◆ **Your goal**
Given the listing below, write out exactly the lines starting with the line that has "H -2.788 7.888 18.276" and going on through the line that has "Sn 6.306 1.463 6.858", both kept.
----
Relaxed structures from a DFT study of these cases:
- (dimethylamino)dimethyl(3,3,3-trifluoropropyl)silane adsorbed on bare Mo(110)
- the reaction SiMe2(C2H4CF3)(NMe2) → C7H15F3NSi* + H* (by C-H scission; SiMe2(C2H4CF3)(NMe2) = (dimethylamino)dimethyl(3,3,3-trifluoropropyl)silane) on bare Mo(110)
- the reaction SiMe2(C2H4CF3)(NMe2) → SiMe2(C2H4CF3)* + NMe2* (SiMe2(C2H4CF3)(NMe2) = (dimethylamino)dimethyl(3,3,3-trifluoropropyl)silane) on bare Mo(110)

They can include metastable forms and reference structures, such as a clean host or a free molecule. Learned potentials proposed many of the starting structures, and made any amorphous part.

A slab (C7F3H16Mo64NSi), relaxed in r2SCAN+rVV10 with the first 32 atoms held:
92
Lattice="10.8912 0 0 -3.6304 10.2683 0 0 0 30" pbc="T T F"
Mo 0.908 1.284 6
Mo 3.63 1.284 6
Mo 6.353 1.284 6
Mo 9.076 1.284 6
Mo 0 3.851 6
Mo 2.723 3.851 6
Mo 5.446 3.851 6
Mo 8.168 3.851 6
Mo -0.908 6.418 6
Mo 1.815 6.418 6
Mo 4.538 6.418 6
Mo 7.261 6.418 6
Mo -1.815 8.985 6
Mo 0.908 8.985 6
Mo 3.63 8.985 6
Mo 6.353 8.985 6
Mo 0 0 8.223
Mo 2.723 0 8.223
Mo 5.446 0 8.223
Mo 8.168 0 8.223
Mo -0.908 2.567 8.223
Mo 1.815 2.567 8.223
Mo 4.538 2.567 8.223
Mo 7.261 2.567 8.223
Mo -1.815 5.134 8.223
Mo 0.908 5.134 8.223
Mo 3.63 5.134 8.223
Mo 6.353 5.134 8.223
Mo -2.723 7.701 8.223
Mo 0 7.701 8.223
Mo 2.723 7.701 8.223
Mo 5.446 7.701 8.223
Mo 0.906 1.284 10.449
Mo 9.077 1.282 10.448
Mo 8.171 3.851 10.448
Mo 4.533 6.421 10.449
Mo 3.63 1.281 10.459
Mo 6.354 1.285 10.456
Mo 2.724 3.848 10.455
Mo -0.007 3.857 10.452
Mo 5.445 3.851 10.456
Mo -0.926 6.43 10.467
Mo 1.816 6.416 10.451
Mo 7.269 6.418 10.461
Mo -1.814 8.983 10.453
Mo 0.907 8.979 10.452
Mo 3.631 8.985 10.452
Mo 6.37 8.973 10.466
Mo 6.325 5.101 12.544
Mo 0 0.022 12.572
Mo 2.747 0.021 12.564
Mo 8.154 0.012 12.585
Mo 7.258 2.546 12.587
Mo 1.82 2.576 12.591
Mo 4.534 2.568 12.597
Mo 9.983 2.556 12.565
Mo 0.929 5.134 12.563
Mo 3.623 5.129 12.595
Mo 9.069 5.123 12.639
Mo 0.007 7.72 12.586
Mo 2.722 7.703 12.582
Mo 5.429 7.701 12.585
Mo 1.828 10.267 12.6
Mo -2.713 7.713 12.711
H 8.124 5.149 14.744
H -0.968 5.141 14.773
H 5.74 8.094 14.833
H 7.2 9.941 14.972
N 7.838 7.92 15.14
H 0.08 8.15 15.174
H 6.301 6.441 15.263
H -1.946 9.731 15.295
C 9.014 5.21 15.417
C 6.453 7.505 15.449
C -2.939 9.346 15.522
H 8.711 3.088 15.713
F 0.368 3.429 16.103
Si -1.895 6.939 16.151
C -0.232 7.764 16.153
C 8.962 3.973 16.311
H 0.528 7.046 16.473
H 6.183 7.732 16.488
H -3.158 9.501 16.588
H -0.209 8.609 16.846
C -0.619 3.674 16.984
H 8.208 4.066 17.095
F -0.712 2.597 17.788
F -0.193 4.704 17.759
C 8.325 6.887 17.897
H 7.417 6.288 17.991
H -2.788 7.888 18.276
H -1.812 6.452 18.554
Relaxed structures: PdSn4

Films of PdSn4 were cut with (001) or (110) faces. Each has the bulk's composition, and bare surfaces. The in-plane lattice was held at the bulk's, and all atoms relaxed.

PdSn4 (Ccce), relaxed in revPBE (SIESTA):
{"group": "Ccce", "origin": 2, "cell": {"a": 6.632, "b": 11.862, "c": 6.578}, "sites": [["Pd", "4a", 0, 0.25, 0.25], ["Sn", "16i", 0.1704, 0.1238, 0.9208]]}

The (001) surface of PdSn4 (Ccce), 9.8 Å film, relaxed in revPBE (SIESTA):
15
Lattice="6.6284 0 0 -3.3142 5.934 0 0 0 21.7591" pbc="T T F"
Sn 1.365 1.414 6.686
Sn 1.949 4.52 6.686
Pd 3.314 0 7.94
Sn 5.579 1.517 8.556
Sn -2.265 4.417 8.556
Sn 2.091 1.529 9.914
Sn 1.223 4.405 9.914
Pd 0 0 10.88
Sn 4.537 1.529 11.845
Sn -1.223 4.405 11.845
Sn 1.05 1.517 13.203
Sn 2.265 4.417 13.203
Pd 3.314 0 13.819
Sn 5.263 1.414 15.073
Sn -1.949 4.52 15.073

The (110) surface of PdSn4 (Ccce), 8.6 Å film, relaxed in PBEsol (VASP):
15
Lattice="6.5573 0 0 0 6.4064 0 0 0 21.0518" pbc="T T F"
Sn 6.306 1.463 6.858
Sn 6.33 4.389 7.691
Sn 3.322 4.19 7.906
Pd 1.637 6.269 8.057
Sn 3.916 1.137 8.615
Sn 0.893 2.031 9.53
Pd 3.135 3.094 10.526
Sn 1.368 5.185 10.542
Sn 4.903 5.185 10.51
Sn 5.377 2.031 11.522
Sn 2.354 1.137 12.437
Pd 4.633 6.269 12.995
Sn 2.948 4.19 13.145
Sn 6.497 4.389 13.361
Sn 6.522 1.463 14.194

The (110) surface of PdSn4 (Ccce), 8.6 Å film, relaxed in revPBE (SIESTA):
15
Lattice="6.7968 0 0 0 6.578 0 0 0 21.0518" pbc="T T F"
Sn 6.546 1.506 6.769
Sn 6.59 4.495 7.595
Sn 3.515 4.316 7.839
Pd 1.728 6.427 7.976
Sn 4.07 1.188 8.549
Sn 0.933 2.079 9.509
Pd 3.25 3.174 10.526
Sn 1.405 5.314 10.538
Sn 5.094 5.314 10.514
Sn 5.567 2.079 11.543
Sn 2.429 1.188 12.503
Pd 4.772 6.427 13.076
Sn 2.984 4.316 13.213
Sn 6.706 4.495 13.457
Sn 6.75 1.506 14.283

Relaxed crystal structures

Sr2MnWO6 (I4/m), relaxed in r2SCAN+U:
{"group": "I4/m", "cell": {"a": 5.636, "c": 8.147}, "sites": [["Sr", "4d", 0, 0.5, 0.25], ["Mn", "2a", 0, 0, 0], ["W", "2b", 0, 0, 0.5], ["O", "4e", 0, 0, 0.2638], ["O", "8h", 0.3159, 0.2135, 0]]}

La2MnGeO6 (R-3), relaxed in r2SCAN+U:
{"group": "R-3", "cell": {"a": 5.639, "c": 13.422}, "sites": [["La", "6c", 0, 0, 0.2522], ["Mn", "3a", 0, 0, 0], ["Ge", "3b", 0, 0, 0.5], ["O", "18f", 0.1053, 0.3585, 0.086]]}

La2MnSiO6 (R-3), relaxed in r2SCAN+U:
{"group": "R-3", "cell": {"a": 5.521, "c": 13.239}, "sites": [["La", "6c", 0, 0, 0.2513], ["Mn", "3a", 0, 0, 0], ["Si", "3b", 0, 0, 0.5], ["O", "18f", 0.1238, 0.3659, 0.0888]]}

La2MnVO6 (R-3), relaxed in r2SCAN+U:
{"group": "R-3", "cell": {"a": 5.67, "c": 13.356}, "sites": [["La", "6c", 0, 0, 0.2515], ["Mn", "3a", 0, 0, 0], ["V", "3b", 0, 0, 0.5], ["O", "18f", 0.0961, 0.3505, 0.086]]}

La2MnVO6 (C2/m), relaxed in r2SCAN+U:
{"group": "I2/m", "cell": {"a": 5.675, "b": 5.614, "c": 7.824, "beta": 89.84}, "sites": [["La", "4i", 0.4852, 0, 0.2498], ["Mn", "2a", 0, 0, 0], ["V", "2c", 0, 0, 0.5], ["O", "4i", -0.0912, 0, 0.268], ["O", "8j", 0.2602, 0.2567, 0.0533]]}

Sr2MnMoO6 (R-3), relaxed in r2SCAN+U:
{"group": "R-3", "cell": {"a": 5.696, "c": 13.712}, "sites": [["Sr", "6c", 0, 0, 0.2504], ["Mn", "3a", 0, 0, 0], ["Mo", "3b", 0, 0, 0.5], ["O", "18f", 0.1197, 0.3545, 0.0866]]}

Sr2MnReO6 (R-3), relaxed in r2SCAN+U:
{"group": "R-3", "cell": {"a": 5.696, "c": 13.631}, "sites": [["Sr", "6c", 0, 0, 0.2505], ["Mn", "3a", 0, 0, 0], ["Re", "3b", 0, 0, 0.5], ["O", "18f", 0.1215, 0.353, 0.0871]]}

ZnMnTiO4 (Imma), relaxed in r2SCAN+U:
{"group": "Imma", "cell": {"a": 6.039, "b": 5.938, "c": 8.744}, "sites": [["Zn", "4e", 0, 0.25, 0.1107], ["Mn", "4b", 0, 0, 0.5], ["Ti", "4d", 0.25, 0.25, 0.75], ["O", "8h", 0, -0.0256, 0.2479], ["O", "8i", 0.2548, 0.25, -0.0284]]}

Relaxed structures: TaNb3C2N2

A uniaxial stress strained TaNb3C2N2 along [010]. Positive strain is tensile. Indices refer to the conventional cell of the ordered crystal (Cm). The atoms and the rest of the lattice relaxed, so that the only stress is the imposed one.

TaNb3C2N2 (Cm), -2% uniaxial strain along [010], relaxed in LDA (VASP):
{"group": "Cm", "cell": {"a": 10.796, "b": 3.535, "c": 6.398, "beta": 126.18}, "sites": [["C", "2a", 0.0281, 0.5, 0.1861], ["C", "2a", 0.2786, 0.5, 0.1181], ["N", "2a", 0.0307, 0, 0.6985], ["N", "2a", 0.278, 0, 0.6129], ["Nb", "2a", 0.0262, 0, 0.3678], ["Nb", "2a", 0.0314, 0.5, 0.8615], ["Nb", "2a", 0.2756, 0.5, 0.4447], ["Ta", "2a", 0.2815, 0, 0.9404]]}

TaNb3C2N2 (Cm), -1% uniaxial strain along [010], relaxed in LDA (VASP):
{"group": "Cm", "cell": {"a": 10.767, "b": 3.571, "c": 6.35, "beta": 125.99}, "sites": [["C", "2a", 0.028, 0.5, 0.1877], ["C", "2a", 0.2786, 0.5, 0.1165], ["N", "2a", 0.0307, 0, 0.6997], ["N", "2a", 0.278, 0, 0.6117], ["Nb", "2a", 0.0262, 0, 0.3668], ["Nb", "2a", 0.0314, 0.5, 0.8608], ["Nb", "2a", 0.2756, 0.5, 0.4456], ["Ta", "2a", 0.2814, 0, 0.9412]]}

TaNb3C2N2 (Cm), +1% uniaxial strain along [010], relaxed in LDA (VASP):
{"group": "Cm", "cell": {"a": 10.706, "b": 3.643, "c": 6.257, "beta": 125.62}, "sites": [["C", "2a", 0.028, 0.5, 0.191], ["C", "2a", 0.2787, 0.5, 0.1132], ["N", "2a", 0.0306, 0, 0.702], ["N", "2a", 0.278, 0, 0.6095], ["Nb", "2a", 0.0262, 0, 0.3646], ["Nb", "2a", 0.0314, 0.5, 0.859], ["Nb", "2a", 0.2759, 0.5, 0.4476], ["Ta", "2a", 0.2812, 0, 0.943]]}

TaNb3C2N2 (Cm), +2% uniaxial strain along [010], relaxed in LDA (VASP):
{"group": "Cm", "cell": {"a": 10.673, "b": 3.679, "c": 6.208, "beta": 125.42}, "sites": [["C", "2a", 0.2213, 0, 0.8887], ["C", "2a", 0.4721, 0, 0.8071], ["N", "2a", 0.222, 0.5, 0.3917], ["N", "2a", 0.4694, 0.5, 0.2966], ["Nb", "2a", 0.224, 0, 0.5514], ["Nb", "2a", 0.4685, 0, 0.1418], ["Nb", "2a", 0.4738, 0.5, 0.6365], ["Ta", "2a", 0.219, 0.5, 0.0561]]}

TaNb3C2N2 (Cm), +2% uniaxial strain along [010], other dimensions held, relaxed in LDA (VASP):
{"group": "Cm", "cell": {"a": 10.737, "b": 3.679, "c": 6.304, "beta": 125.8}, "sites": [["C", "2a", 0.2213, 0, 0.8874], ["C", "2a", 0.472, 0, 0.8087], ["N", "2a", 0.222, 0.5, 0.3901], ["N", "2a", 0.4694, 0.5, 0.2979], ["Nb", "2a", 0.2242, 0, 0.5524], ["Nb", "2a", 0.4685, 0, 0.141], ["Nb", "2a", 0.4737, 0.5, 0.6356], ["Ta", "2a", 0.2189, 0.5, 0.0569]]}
----
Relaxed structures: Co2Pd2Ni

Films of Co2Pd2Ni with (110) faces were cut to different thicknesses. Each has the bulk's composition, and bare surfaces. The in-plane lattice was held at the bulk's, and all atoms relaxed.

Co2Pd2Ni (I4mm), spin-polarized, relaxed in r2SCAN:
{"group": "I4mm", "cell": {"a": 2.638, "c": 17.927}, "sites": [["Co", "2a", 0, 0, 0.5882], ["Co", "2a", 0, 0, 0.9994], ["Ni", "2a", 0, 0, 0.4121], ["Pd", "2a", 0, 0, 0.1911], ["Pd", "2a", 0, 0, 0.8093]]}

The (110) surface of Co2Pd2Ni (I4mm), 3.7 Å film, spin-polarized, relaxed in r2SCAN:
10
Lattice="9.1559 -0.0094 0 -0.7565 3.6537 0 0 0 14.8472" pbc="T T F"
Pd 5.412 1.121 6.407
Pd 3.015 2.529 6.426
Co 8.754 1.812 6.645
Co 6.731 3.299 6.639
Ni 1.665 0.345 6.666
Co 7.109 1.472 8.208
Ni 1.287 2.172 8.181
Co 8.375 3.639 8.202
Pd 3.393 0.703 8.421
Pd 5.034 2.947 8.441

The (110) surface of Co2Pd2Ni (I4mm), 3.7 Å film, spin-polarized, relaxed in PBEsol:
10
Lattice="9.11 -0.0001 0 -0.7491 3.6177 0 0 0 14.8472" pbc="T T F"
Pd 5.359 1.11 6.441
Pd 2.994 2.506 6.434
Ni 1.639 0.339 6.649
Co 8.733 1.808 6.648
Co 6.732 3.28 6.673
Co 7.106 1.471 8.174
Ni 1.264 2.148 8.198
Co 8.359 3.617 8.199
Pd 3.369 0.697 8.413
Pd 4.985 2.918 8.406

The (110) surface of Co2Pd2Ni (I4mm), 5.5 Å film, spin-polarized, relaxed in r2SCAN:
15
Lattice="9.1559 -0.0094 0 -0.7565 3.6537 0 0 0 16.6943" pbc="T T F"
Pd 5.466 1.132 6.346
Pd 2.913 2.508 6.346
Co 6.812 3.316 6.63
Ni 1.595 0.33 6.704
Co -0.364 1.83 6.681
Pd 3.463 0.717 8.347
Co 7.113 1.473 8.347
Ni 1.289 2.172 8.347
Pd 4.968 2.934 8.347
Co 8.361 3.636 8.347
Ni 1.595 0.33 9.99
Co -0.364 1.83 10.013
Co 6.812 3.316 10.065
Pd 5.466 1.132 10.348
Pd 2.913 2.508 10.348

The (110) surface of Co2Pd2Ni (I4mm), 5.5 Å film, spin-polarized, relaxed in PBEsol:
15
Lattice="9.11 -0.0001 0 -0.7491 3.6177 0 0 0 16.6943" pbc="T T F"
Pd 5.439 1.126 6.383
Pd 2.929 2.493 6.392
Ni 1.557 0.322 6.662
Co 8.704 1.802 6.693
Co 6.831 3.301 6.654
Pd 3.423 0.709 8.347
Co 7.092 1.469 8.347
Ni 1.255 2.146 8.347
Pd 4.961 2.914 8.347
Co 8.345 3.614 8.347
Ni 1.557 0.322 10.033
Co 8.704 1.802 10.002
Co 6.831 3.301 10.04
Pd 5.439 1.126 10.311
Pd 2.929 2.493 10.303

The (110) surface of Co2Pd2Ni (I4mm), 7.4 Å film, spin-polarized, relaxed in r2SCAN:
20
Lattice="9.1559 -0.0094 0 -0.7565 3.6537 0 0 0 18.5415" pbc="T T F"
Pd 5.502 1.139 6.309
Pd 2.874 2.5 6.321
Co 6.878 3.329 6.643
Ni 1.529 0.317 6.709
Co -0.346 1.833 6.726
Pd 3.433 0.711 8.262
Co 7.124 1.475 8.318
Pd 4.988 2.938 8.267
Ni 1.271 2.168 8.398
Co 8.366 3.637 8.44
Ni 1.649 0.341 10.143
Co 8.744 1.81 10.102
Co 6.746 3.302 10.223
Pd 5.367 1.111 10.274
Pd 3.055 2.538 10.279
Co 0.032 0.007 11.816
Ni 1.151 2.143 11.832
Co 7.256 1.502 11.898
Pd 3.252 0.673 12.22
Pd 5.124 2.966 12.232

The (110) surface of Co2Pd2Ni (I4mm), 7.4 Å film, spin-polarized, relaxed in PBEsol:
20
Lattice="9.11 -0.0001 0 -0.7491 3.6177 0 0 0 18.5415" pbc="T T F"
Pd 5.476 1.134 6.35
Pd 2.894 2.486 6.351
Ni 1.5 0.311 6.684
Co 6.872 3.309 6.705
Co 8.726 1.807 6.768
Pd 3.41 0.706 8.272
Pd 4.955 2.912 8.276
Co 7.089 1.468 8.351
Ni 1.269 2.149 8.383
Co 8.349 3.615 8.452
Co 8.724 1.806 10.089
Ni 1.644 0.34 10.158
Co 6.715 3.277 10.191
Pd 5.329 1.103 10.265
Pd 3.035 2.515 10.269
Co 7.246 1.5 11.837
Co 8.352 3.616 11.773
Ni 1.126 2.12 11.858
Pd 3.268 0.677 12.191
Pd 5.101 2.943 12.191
----
◆ **Task solution**
H -2.788 7.888 18.276
H -1.812 6.452 18.554
Relaxed structures: PdSn4

Films of PdSn4 were cut with (001) or (110) faces. Each has the bulk's composition, and bare surfaces. The in-plane lattice was held at the bulk's, and all atoms relaxed.

PdSn4 (Ccce), relaxed in revPBE (SIESTA):
{"group": "Ccce", "origin": 2, "cell": {"a": 6.632, "b": 11.862, "c": 6.578}, "sites": [["Pd", "4a", 0, 0.25, 0.25], ["Sn", "16i", 0.1704, 0.1238, 0.9208]]}

The (001) surface of PdSn4 (Ccce), 9.8 Å film, relaxed in revPBE (SIESTA):
15
Lattice="6.6284 0 0 -3.3142 5.934 0 0 0 21.7591" pbc="T T F"
Sn 1.365 1.414 6.686
Sn 1.949 4.52 6.686
Pd 3.314 0 7.94
Sn 5.579 1.517 8.556
Sn -2.265 4.417 8.556
Sn 2.091 1.529 9.914
Sn 1.223 4.405 9.914
Pd 0 0 10.88
Sn 4.537 1.529 11.845
Sn -1.223 4.405 11.845
Sn 1.05 1.517 13.203
Sn 2.265 4.417 13.203
Pd 3.314 0 13.819
Sn 5.263 1.414 15.073
Sn -1.949 4.52 15.073

The (110) surface of PdSn4 (Ccce), 8.6 Å film, relaxed in PBEsol (VASP):
15
Lattice="6.5573 0 0 0 6.4064 0 0 0 21.0518" pbc="T T F"
Sn 6.306 1.463 6.858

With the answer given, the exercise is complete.